I got the full name from GameFAQs; in the States, it was just known as Samurai Shodown II, just maybe the bestest fighting game ever. There has never been a true console port, and that's a darn, darn shame. The closest has been a combined port of Sam Spirits I and II to PS1 (see entry 246), but they had to chop that one up a good deal to get it to play on the PS1.
 
So, here we are, the big kahuna. What makes it so special? What I like most is the timing of the moves. Big chops come out slow, and with a big recovery time, and when they hit, the action sort of freezes or slows, and the characters hold their hitting/hit pose, with a big thick sword-slicing sound, and then someone goes flying dramatically backwards, a big chunk dropping off their life meter. Heck, you can even cut people and scenery right in half, if you swing just right.
 
The characters have a certain solidity and weight to them that the series lost after this installment. Take Earthquake, for instance: nearly filling the screen with his bulk, this is one fat sprite, and after one look at his rolling girth butt-bouncing his tiny opponents to death, you'll know this game isn't fooling around.
 
The medieval Japanese backgrounds burst with color and animation, covering a wide variety of areas such as flowing wheat fields, sumptuous palace interiors, and winter bamboo forests.
 
All the characters have a lot of very expressive voice effects. The sound effects are all very beefy; you can tell by the sound what strength sword-stroke was made, and whether it whiffed, hit, was blocked, or whatever.
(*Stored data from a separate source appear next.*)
ordered Mg₀.₆Zn₀.₄O (space group No. 166); SevenNet-0 (machine-learned potential); average volume per atom: 9.9 Å³ per atom
MgZnGaAl3O8 (space group R3m); SevenNet-0 (machine-learned potential); average volume per atom: 10.0 Å³ per atom
Al8C4S3O (space group R3m); PBEsol; average volume per atom: 14.8 Å³ per atom
ordered Ga₀.₅Al₀.₅InO₃ (space group No. 8); PBE; average volume per atom: 12.0 Å³ per atom
ordered K₁.₅Na₁.₅SbO₄ (space group No. 3); PBEsol; average volume per atom: 14.8 Å³ per atom
Ga2Al2AsSb3 (space group Cm); PET-OMat-S (machine-learned potential); average volume per atom: 28.4 Å³ per atom
OsSbS (space group No. 14); PET-OMAD-S (machine-learned potential); average volume per atom: 18.3 Å³ per atom
beta-Ga₂O₃; CHGNet 0.3.0 (machine-learned potential); average volume per atom: 11.0 Å³ per atom; vs experiment: volume 10.44 Å³/atom (273 K, diffraction)
WGe₂ (space group No. 139); PBEsol; average volume per atom: 14.9 Å³ per atom
alpha-MgCl₂ (space group No. 166); PET-OMat-S+D3(BJ) (machine-learned potential); average volume per atom: 22.0 Å³ per atom; vs experiment: volume 21.88 Å³/atom (diffraction)
AlBPN (space group No. 24); r²SCAN+D3(BJ); average volume per atom: 11.1 Å³ per atom
ordered In₀.₅Ga₀.₂₅Al₀.₂₅As (space group No. 25); MACE-MPA-0 (machine-learned potential); average volume per atom: 26.6 Å³ per atom
ordered LiZnAs₀.₇₅P₀.₂₅ (space group No. 215); PET-OMAD-S (machine-learned potential); average volume per atom: 16.5 Å³ per atom
GaNi₂CeAs (space group No. 107); PBEsol; average volume per atom: 16.0 Å³ per atom
Cu₃Co (space group No. 225); PBE; average volume per atom: 11.8 Å³ per atom
InAlSO2 (space group P1); PBEsol; average volume per atom: 16.2 Å³ per atom
Li4Zn4AsP3 (space group P-43m); LDA; average volume per atom: 15.2 Å³ per atom
Rh₂O₃ (space group No. 167); LDA; average volume per atom: 10.2 Å³ per atom
NiCo₃Si₄ (space group No. 146); PET-OMat-S (machine-learned potential); average volume per atom: 11.0 Å³ per atom
AlB₃Sb₄ (space group No. 215); PBE; average volume per atom: 21.2 Å³ per atom
AgLaF₄ (space group No. 166); PBEsol+D3(BJ); average volume per atom: 15.6 Å³ per atom
MgCaF₄ (space group No. 123); PET-OMAD-S (machine-learned potential); average volume per atom: 11.6 Å³ per atom
TaNb3O8 (space group Cmmm); MACE-MPA-0 (machine-learned potential); average volume per atom: 12.2 Å³ per atom
Mo₃W₂Ta (space group No. 35); MACE-MPA-0 (machine-learned potential); average volume per atom: 16.2 Å³ per atom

Task: estimate the PBEsol result for trigonal YGaN₂ (space group P3m1, trigonal).
Answer: m_e* 0.34 mₑ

And the music is just, well, pretty much classic in the medieval Japanese action game genre.
 
The characters are expressive in more than just voice, with unique moves, timings, styles, stances, and everything else. Each has their own stage. They come in a huge variety, from the grim one-eyed swordsman Jubei to the little monkey girl with a boomerang, Cham Cham.
 
Super moves are rare, and incredibly memorable when pulled off. The game flashes the moves required to do them sometimes, in the corners below the health meters. The lion's share of the fighting, though, comes down to good ol' slashing and blocking, and the clashing sound of the weapons, the stabbing sounds, the back and forth across the stages never seems to get old.
 
And then there are the wild elements, like random powerups sometimes thrown out by the judge, or the little button-mashing minigame to disarm an opponent sometimes when you get real close to each other. There are all kinds of crazy moves and techniques in the game that I can't even come close to understanding, much less pulling off in practice. This game was made by a fairly young SNK, and you can tell that much blood and tears went into the pretty near faultless making of it.
 
It is a hard game. I can't get very far against the CPU at normal difficulty levels. It is a slow game, of exact movements and time-frozen death strokes. It is an old, subtle game. It is bonzer.
    
references:
· Samurai Shodown Anthology (PS2)
· Samurai Shodown III: Blades of Blood (PS1)
· Samurai Shodown V (PCB)
· Samurai Shodown VI (PS4)
· Samurai Spirits IV: Amakusa Kourin Special (PS1)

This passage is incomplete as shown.